Symmetric Nonnegative Tensors and Copositive Tensors

TL;DR

This paper establishes new spectral properties of symmetric nonnegative tensors, introduces the concept of copositive tensors extending matrices, and provides conditions for copositivity with implications for tensor analysis.

Contribution

It proves spectral bounds for symmetric nonnegative tensors, introduces copositive tensors, and characterizes their properties and conditions for copositivity.

Findings

Largest H-eigenvalue bounds via row sums

Eigenvalue positivity linked to eigenvector positivity

Conditions for copositivity based on tensor row sums

Abstract

We first prove two new spectral properties for symmetric nonnegative tensors. We prove a maximum property for the largest H-eigenvalue of a symmetric nonnegative tensor, and establish some bounds for this eigenvalue via row sums of that tensor. We show that if an eigenvalue of a symmetric nonnegative tensor has a positive H-eigenvector, then this eigenvalue is the largest H-eigenvalue of that tensor. We also give a necessary and sufficient condition for this. We then introduce copositive tensors. This concept extends the concept of copositive matrices.

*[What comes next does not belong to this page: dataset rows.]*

Computed values

Formula	Symmetry	Case	Functional	Result	expt.
Ga4SnSb2Te	I-42m	temperature: 600, carriers: electrons, doping: 19	strained cells' stresses (r2SCAN+rVV10)	longitudinal elastic constant supplied to AMSET 92 GPa	-
Cd2SiS4	I-42m	(001) surface	r2SCAN+rVV10	γ_surf 0.6 J/m2	-
Zr3AlO	Cmcm	-	r²SCAN	spectral width of the hyperbolic region 0.00 eV; chroma 2; perceptual lightness L* 76; CIE a* -1; colour coordinate b* 2; lowest of the three principal plasma energies 1.90 eV	-
Cr2Ta2O11	P21/m	-	r2SCAN+U	density 4.79 g/cm3; decomposition energy (negative if stable) -13 meV/atom	-
CuInSnSe4	I-4	-	r²SCAN	mean atomic volume 27 Å³ per atom	-
Ca4Au	C2/m	-	r²SCAN	bulk modulus 24 GPa	-
Cd2BeO3	Cmc21	-	HSE06	calculated VBM–CBM gap 2.2 eV	-
Mg2TeSe	R3m	-	derived from AMSET without the carriers' screening of phonons (r2SCAN's bands fitted to HSE06's, with spin-orbit coupling), and from the phonons' Boltzmann equation (r2SCAN)	maximum n-type thermoelectric figure of merit at 600 K (κ_L scaled from 300 K) 0.0327	-
Na2ZnGe	Cmcm	-	r2SCAN+rVV10	magnetization M 0.0 μB/atom	-
Fe7Co	P4/mmm	-	r2SCAN+rVV10	magnetization M 2.5 μB/atom	-
MgZn2Se3	Cmc21	-	r²SCAN	formation energy -1.0 eV/atom	-
ScGaO3	P63cm	-	HSE06	calculated E_g^dir 5.16 eV	-
CaMnFeSi2	I-4m2	-	r²SCAN	formation energy -0.4 eV/atom	-
MgZrO3	R-3	-	r²SCAN	density 4.68 g/cm3; decomposition energy (negative if stable) 70 meV/atom; cohesion energy 6.55 eV/atom	-
Na3MoN3	Cc	-	a fit to the RPA's screening (on r2SCAN's bands)	screening wave vector 1.20 Å⁻¹	-
rhombohedral As2Te3	-	-	r2SCAN+rVV10	density 6.24 g/cm3; decomposition energy (negative if stable) 17 meV/atom; cohesion energy 2.72 eV/atom	As2Te3 (C2/m): cohesive energy 2.64 eV per atom (heats of formation); As2Te3 (monoclinic, C2/m): density 6 g/cm³ (single crystal, 293 K)
NiBSe3	C2/m	-	HSE06	calculated VBM–CBM gap 0.4 eV	-
Zr5Al3C	P63/mcm	(11-22) surface	r²SCAN	γ_surf 1.9 J/m2	-
NaNb3O8	P21/c	-	fully quasi-harmonic phonons in HSE06 (with r2SCAN's k-mesh correction)	HSE06 fully quasi-harmonic mean linear CTE at 300 K 9.4 10⁻⁶/K	-
B2 ScAl	Pm-3m	-	r²SCAN	calculated VBM–CBM gap 0.0 eV	-
Tm4B6O15	C2/c	-	r²SCAN	bulk modulus 174 GPa	-
defect chalcopyrite ZnIn2Se4	-	-	r2SCAN's bands fitted to HSE06's (with spin-orbit coupling)	band gap used in the calculation (HSE06 with spin-orbit coupling) 1.83 eV	-
NdBr2Cl	Pm	-	r2SCAN+rVV10	density 5.01 g/cm3; decomposition energy (negative if stable) 5 meV/atom	-
ScSbO4	Cmmm	gap: G0W0, wavelength: 193, period: 100, width: 30, height: 150	r2SCAN+rVV10 with the gap of G₀W₀@r2SCAN, with independent particles	193 nm refractive index (RI) of the film 2.29; extinction coefficient k of the film at 193 nm 0.16	-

Computed values

AlCo2Si2 [P-3m1, no. 164], silver dopant on a cobalt site, 1 of 12 replaced
functional: DFT (PBEsol)
ΔE_sub: 2.5 eV

Hf2N3Zr2 [Cm, no. 8], carbon dopant on a nitrogen site (site 3 of 6), 1 of 18 replaced
functional: r2SCAN meta-GGA
ΔE_sub: 1.7 eV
Calculated properties

- tetragonal V$_{3}$Se (No. 121), lattice parameters set to V$_{3}$S values: HSE06 hybrid DFT theoretical VBM–CBM gap 0.0 eV
- orthorhombic Cd$_{4}$SSe$_{3}$ (No. 25), lattice parameters set to Hg$_{4}$SSe$_{3}$ values: evGW0@r2SCAN theoretical VBM–CBM gap 1.6 eV
- tetragonal Mg$_{4}$Pd$_{3}$In (No. 123): HLE17 theoretical VBM–CBM gap 0.0 eV
- orthorhombic B$_{4}$P$_{3}$Sb (No. 38): DFT (PBEsol) theoretical VBM–CBM gap 0.3 eV
- Y6IrS12 (R-3): HSE06 hybrid DFT theoretical VBM–CBM gap 0.0 eV
- rhombohedral HfTeHI (No. 160), sheared by +4.5% between the [1-100] and [0001] axes: HSE06+D3 theoretical VBM–CBM gap 2.0 eV
- CoInNi4 (Pm): HSE06 hybrid DFT theoretical VBM–CBM gap 0.0 eV
- tetragonal Ag$_{3}$Hg$_{2}$F$_{7}$ (No. 139), at 16 GPa: HSE06 hybrid DFT theoretical VBM–CBM gap 1.3 eV
- MgB2Se4 (I4/m), on the lattice of MgB2S4: HSE06 hybrid DFT theoretical VBM–CBM gap 1.7 eV
- Ti4InN2S (P-6m2), -2.4% biaxial strain in the (11-20) plane: MVS theoretical VBM–CBM gap 0.0 eV
- trigonal Ta$_{3}$Cr$_{2}$Mo$_{4}$ (No. 164), uniaxially strained by +0.75% along [1-100]: optPBE-vdW theoretical VBM–CBM gap 0.0 eV
- titanium aluminum carbide 312 MAX phase, sheared by +4.5% between the [1-100] and [0001] axes: DFT-LDA theoretical VBM–CBM gap 0.0 eV [expt.: unstrained Ti3AlC2 (MAX phase, P63/mmc): band gap 0 eV (a metal, no gap)]
- Zn3As2 (P-3m1), on the lattice of Zn3Sb2: r2SCAN meta-GGA theoretical VBM–CBM gap 0.0 eV [expt.: unstrained Zn3As2 (α): band gap 0.93 eV (298 K)]
- orthorhombic La$_{3}$Pd$_{4}$Si$_{4}$ (No. 71): TM theoretical VBM–CBM gap 0.0 eV [expt.: band gap 0 eV (a metal, no gap)]
- Ru2IrO6 (P-3m1), -1.6% biaxial strain in the (0001) plane: HSEsol+SOC theoretical VBM–CBM gap 0.0 eV
- monoclinic C$_{4}$HN$_{5}$ (No. 14): DD-r2SCANH theoretical VBM–CBM gap 6.9 eV
- hexagonal BaAs (No. 187): PBE0 theoretical VBM–CBM gap 1.6 eV
- rhombohedral Zn$_{2}$AlBiO$_{6}$ (No. 146): DSH theoretical VBM–CBM gap 2.7 eV
- cubic Zn$_{6}$TiO$_{8}$ (No. 225): B1WC theoretical VBM–CBM gap 2.9 eV
- cubic Ca$_{2}$YSbO$_{6}$ (No. 225): mBJ theoretical VBM–CBM gap 5.4 eV
- Pb3Zn2S2Te3 (Imm2): BEEF-vdW theoretical VBM–CBM gap 0.4 eV
- trigonal Ca$_{2}$AsI (No. 156), sheared by +2.25% between the [0001] and [1-100] axes: HSE06@PBE theoretical VBM–CBM gap 2.8 eV
- LiP3O8 (C2/m), on the lattice of LiAs3O8: mBEEF (remark: doubtful: it relaxed to a cell whose proportions differ from the given one's by over 8%) theoretical VBM–CBM gap 3.3 eV
- tetragonal InAlPSb (No. 115), lattice parameters set to InGaPSb values: DFT (PBEsol) theoretical VBM–CBM gap 0.3 eV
formula & symmetry & case & method & calculated smallest valence-to-conduction band gap at the same k-point [eV] & lab value \\
\hline
(110) tetragonal ordered AgCl$_{0.5}$Br$_{0.5}$ surface & I$\bar{4}$2d, #122 & 10.6 Å thick film & HSE & 2.739 & - \\
monoclinic SrSn$_{2}$Te$_{3}$ & C2/m, #12 & - & N12 & 0.822 & - \\
cubic cesium hexafluoroplatinate(IV) (Cs$_{2}$PtF$_{6}$) & Fm$\bar{3}$m, #225 & (110) facet, 12.7 Å thick film & PBE0@PBE & 5.384 & - \\
(110) chalcopyrite BeGeN$_{2}$ surface & - & 4.4 Å thick film & HSE12 & 2.679 & bulk BeGeN2 (Pmc21): band gap 4.9 eV (powder, diffuse reflectance) \\
(001) orthorhombic BaAg$_{2}$HfSe$_{4}$ surface & I222, #23 & 12.8 Å thick film & sX-LDA & 1.896 & - \\
monoclinic In$_{2}$AlP$_{3}$ & Cm, #8 & - & HSE & 2.154 & - \\
InGaSb2 & Pmc21 & (110) surface, 7.7 Å film & GW (G0W0@PBEsol) & 1.413 & bulk Ga0.5In0.5Sb (alloy, F-43m): band gap 0.43 eV \\
Tl2PdClBr3 & Amm2 & (010) surface, 15.2 Å film & HSE & 2.236 & - \\
rhombohedral magnesium telluride (MgTe) & R$\bar{3}$m, #166 & two-dimensional crystal, 2L & GW (G0W0@r²SCAN) & 4.689 & bulk MgTe (zincblende, F-43m): band gap 3.4 eV (direct, low temperature) \\
(11$\bar{2}$0) trigonal In$_{2}$AlNAs$_{2}$ surface & P3m1, #156 & 7.9 Å thick film & HSEsol & 1.128 & - \\
MgZnO2 & Pmc21 & (010) surface, 11.2 Å film & HSE06@PBE & 3.492 & MgZnO2 (alloy, P63mc): band gap 4.5 eV (film) \\
monoclinic Zr$_{2}$Sn$_{2}$S$_{7}$Se & Pm, #6 & two-dimensional crystal, 1 monolayer & r²SCAN+D3(BJ) & 0.808 & - \\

Computed values

| Formula | Space group | System | Theory | Remark | Result |
|---|---|---|---|---|---|
| Ta2Nb2C3 | R3m | Hf substituting for Ta (3-fold site), 1 in 8 | PBEsol | - | energy of substitution -0.33 eV |
| RuCoSi2 | P21 | (100) surface, 4.6 Å film | LDA | doubtful | workfunction 4.75 eV |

Calculated properties

According to PBEsol ΔSCF on r²SCAN+rVV10 geometries, a surface W atom (bonded to 10 W, and to O and C of the adsorbate; level with the adsorbate-free surface's top heavy atom) beside reacted CoCp(CO)2 (split into C6H5CoO (on W) and CO (on W)) on clean W(110) (surface concentration Γ = 0.88 nm⁻²) (remark: its lab check passed, but had no case like this; other products may be lower) has a core-level W 4f7/2 binding energy (from the Fermi level, calibrated to one measured line) of 31.47 eV and a core-level W 4f7/2 binding-energy shift (relative to the substrate's own line) of 0.08 eV.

Simulation summary

crystal  space group  system  theory  remark  maximum zone-center phonon frequency (no LO-TO splitting) [cm^-1]
A15 Cr3Si  -  -3% biaxial strain in the (111) plane, other dimensions held  DFT-r2SCAN  without LO-TO splitting  479
ordered In0.4Al0.6P  No. 119  at 3 GPa  DFT (LDA)  without LO-TO splitting  465
K4OCl2  No. 139  -  N12  without LO-TO splitting  299
PtGe  No. 198  -  DFT-PBEsol  without LO-TO splitting  193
Calculated properties

Calculations on BeCm2TiO6 in R-3 with DFT-r2SCAN yield a mass density of 10.08 g cm⁻³ and an atomisation energy per atom of 6.58 eV per atom. With r2SCAN+rVV10, we obtain for TlAl3Te5 in Cmcm an atomic volume of 32.5 Å^3/atom.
First-principles data

crystal, space group, case, theory, result
trigonal In2 Pb2 Po2 S3, P-3m1, -, r²SCAN+rVV10, formation enthalpy -0.50 eV/atom
Hf2ZrN2, R3m, at 5 GPa, LAK, electronic DOS in a window of about ±0.2 eV centered on the Fermi energy 0.264 states/eV per atom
{"formula": "Σ9 (771)/(-5-57)[1-10] asymmetric tilt grain boundary in diamond-cubic C", "xc": "hybrid DFT (HSE06)", "remark": "not checked against measurements; a lower structure may exist", "grain boundary energy [J/m²]": 2.982}
{"formula": "(301)[010] symmetrical tilt grain boundary in the β phase of tin", "xc": "DFT (r2SCAN)", "remark": "this method missed its lab check; r2SCAN puts another bulk phase lower; may depend on the cell's size; sensitive to the k-points", "grain boundary energy [J/m²]": 0.086, "excess volume per area [Å]": -0.20}
{"formula": "asymmetric 43.2° grain boundary (5 -8 4)/(-10 -2 1) (Σ35) in CsCl-type NiAl", "xc": "RPBE", "remark": "not checked against measurements; may depend on the cell's size", "grain boundary energy [J/m²]": 1.01}
{"formula": "Σ19 (116)[1-10] symmetric tilt grain boundary in CsCl-type RhAl", "xc": "DFT (r2SCAN)", "remark": "not checked against measurements", "grain boundary energy [J/m²]": 1.341, "excess volume per area [Å]": 0.39}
Within PBEsol+D3(BJ), the (110) surface of Li2CaSi [P4/mmm] (10.0 Å film) is found to have a theoretical band gap of 0.0 eV.

Within LAK, the (11-20) surface of RbAsF6 [R-3] (3.8 Å film) is found to have a theoretical band gap of 7.0 eV.

Within r2SCAN, Sc3In3Ga2BAl3N12 [P3] is found to have a theoretical band gap of 1.6 eV.

ZnLiKS₂ (100) [I4̄m2] (7.8 Å slab) was studied in PBEsol+D3(BJ), where its theoretical band gap equals 2.6 eV.

In the lab, bulk Pd2LaGe2 (I4/mmm) shows a band gap of 0 eV (a metal, no gap). Within PBEsol+SOC, Pd₂LaGe₂ (100) [I4/mmm] (8.8 Å slab) is found to have a theoretical band gap of 0.0 eV.

As measured, bulk Cd (phase not stated) has a band gap of 0 eV (metallic, no gap). The (111) surface plane of cadmium (Cd) [Fm3̄m] (12.6 Å slab) was studied in PBEsol, where its theoretical band gap equals 0.0 eV.

GaIn₃N₄ (112̄0) [R3m] (8.6 Å slab) was studied in HSE06, where its theoretical band gap equals 1.3 eV.

Ga2Al3As5 [R3m] was studied in HSE06, where its theoretical band gap equals 1.7 eV.

The (110) surface plane of sodium hydride (NaH) [Fm3̄m] (6.8 Å slab) was studied in PBE0@PBE, where its theoretical band gap equals 4.6 eV.

Within HSEsol, Cs2PbSnICl5 [Pmmm] is found to have a theoretical band gap of 1.8 eV.

The (110) surface of GeSiO4 [I41md] (8.6 Å film) was studied in PBE0, where its theoretical band gap equals 5.7 eV.

In₂PAs (110) [I4̄2d] (17.2 Å slab) was studied in HSE06+D3(BJ), where its theoretical band gap equals 1.2 eV.

Te₅Se (100) [P2] (11.6 Å slab) was studied in HSE06@PBE, where its theoretical band gap equals 0.7 eV.

Within HSE06, BiSbP₂O₈ [Pm] is found to have a theoretical band gap of 5.0 eV.

Zr₂SrBaO₆ (100) [I4̄2m] (8.8 Å slab) was studied in PBE, where its theoretical band gap equals 3.6 eV.

Sn₂ZrS₃Se₃ [Cm] was studied in PBE0@PBE, where its theoretical band gap equals 1.8 eV.

Measurements on Bi2S3 (Pnma) find a band gap of 1.3 eV (298 K). Within GW (G₀W₀@PBE), Bi2S3 [C2/m] is found to have a theoretical band gap of 1.1 eV.

In experiments on bulk PdSi (B31, Pnma), the band gap is 0 eV (a metal, no gap). Within r2SCAN, the (001) surface plane of palladium monosilicide (PdSi) [P2₁3] (4.9 Å slab) is found to have a theoretical band gap of 0.0 eV.

InRbS₂ (110) [I4̄2d] (5.2 Å slab) was studied in HSE06@PBE, where its theoretical band gap equals 3.7 eV.

In the lab, NaO3Br (P213) shows an optical gap of 4.85 eV (single crystal, fundamental absorption, indirect transitions, optical absorption). NaO₃Br [P2₁3] was studied in HSE03, where its theoretical band gap equals 5.8 eV.

A (001) slab of AgBaO₂ (ca. 9 Å thick, in the ordered crystal's own setting, outermost Ba sites occupied by K) was studied in HSEsol, where its theoretical band gap equals 0.0 eV.

Experimentally, GeBi2Te4 (R-3m) has a band gap of 0.2 eV. Within HSE06, GeBi₂Te₄ [R3̄m] is found to have a theoretical band gap of 0.9 eV.

Within PBE, Ti₂HfGeO₈ [C222] is found to have a theoretical band gap of 2.3 eV.

Sc₂AlN₃ [I4/mmm] was studied in LDA (remark: doubtful: the gap is so narrow that the bands may be crossed or inverted), where its theoretical band gap equals 0.1 eV.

Computed values

[DFT (PBEsol)] InAlC in F-43m: enthalpy of formation = 1.2 eV/atom
[WC] Li16Ta2N8O in R-3 (remark: doubtful: it includes the strain energy of another functional's geometry): enthalpy of formation = -1.1 eV/atom
[DFT (PBEsol)] Ni4AgCoSn2 in R3m, no. 160: enthalpy of formation = 0.0 eV/atom
[r2SCAN+rVV10] SnSi3 in C2 (remark: doubtful: it includes the strain energy of another functional's geometry): enthalpy of formation = 0.3 eV/atom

Computed values

1. non-crystalline InGaZnO₄, O atom (bonded to 1 In and 2 Zn; 3.40 Å from the defect) at an O vacancy (charge 0; the missing O was bonded to 2 In and 1 Zn; nearest metals Zn at 1.7 Å, In at 1.8 Å, In at 2.2 Å, Zn at 2.7 Å and Zn at 3.1 Å): DFT-r2SCAN (remark: such values missed their lab check; a learned potential made the glass) nuclear quadrupole coupling constant C_Q of ¹⁷O 4.57 MHz, electric field gradient asymmetry parameter 0.43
Computed values

Formula  Space group  Functional  Calculated bandgap [eV]
Mo2SeTe3  Pmn21, orthorhombic  vdW-DF-cx  0.68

Computed values

r2SCAN gives Be4BP [R-3m] a density of 2.23 g cm⁻³, a cohesive energy of 4.26 eV per atom and a N(EF) of 0.031 per eV per atom. r2SCAN predicts that SnGa2MgO6 [Pna21] has a density of 5.75 g cm⁻³ and a cohesive energy of 4.97 eV per atom. r2SCAN gives CsTi2BiTe [I4mm] a density of 5.70 g cm⁻³, an energy above the convex hull of competing phases of 95 meV per atom, a cohesive energy of 3.52 eV per atom and a N(EF) of 0.21 per eV per atom. r2SCAN+rVV10 gives Ag2CuO4Se [P21/m] a density of 6.54 g cm⁻³, an energy above the convex hull of competing phases of 90 meV per atom and a cohesive energy of 3.63 eV per atom.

Calculated properties

When CdGeCO (P3m1) is calculated with DFT (PBEsol), the mean density of states in a window of roughly ±0.2 eV centred on EF is 0.614 states/eV per atom and the mean Fermi velocity ⟨vF⟩ is 3.224 10⁵ m/s. When chalcopyrite AgGaSe₂ (I-42d) is calculated with DFT (PBE), the C33 is 57.37 GPa, the C44 is 14.94 GPa, the polycrystalline Poisson's ratio ν (Hill average) is 0.377, the longitudinal wave speed cL in a polycrystal is 3.619 km s⁻¹, the vt (polycrystal) is 1.611 km s⁻¹ and the θD^el is 181.8 K. In experiments on it, the C33 is 70.7 GPa (inelastic neutron scattering), the C44 is 21.2 GPa (inelastic neutron scattering) and the Debye temperature is 156 K (chalcopyrite). When monoclinic CoGe (C2/m) (-1.6% biaxial strain in the (001) plane) is calculated with DFT (PBE), the mean density of states in a window of roughly ±0.2 eV centred on EF is 0.533 states/eV per atom. We ran DFT (PBEsol) on Ag₄BN₂Cl (P4/mmm) (remark: doubtful: the cell is unstable against strain in DFT) and found that its C11 is 118.1 GPa, its C12 is 73.73 GPa, its C13 is 58.08 GPa, its C33 is 122.8 GPa and its C44 is -25.66 GPa.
Calculated properties

## gas-phase reaction SiEt4 + NH3 → SiEt3(NH2) + C2H6
ωB97M(2)//PBE0-D3(BJ) results
reaction enthalpy at 298 K: -58.8 kJ/mol

## gas-phase reaction Al(CH3CH(CH3)O)(CH3)2 → Al(CH3CH(CH3)O)(CH3) + CH3
CCSD(T)//PBE0-D3(BJ) results
remark: not checked against measurements
reaction enthalpy at 298 K: 344.6 kJ/mol

## gas-phase reaction Co(dmap)3 + H2O → Co(OH)(dmap)2 + Hdmap, dmap: 1-dimethylamino-2-propoxo
PBE0-D3(BJ) results
remark: not checked against measurements; a ground state's spin is unsure
reaction enthalpy at 298 K: 3.4 kJ/mol
reaction entropy at 298 K and 1 bar: 52 J/(mol K)

## gas-phase reaction Nb(OMe)5 + H2O → Nb(OH)(OMe)4 + MeOH
r2SCAN-D4//PBE0-D3(BJ) results
remark: not checked against measurements
reaction enthalpy at 298 K: 5.0 kJ/mol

At the DFT-r2SCAN level, Pd2Ni (I4/mmm) shows an average volume per atom of 13.6 Å3/atom. According to DFT-PBEsol, GeSiSn2 (Imm2, orthorhombic) has a Voigt–Reuss–Hill shear modulus of 33.44 GPa, a Young's modulus (Voigt–Reuss–Hill average) of 83.73 GPa, an ω_max(Γ) of the simulation cell of 356.4 cm⁻¹, an energy of mixing ΔE_mix (reference states: SnGe and SnSi, both in space group P-6m2) of 3.299 meV atom⁻¹, a ν (Hill average) of 0.252 and an empirically estimated Vickers hardness of 5.049 GPa.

Symmetric nonnegative tensors and positive semi-definite tensors are examples of copositive tensors. The diagonal elements of a copositive tensor must be nonnegative. We show that if each sum of a diagonal element and all the negative off-diagonal elements in the same row of a real symmetric tensor is nonnegative, then that tensor is a copositive tensor. Some further properties of copositive tensors are discussed.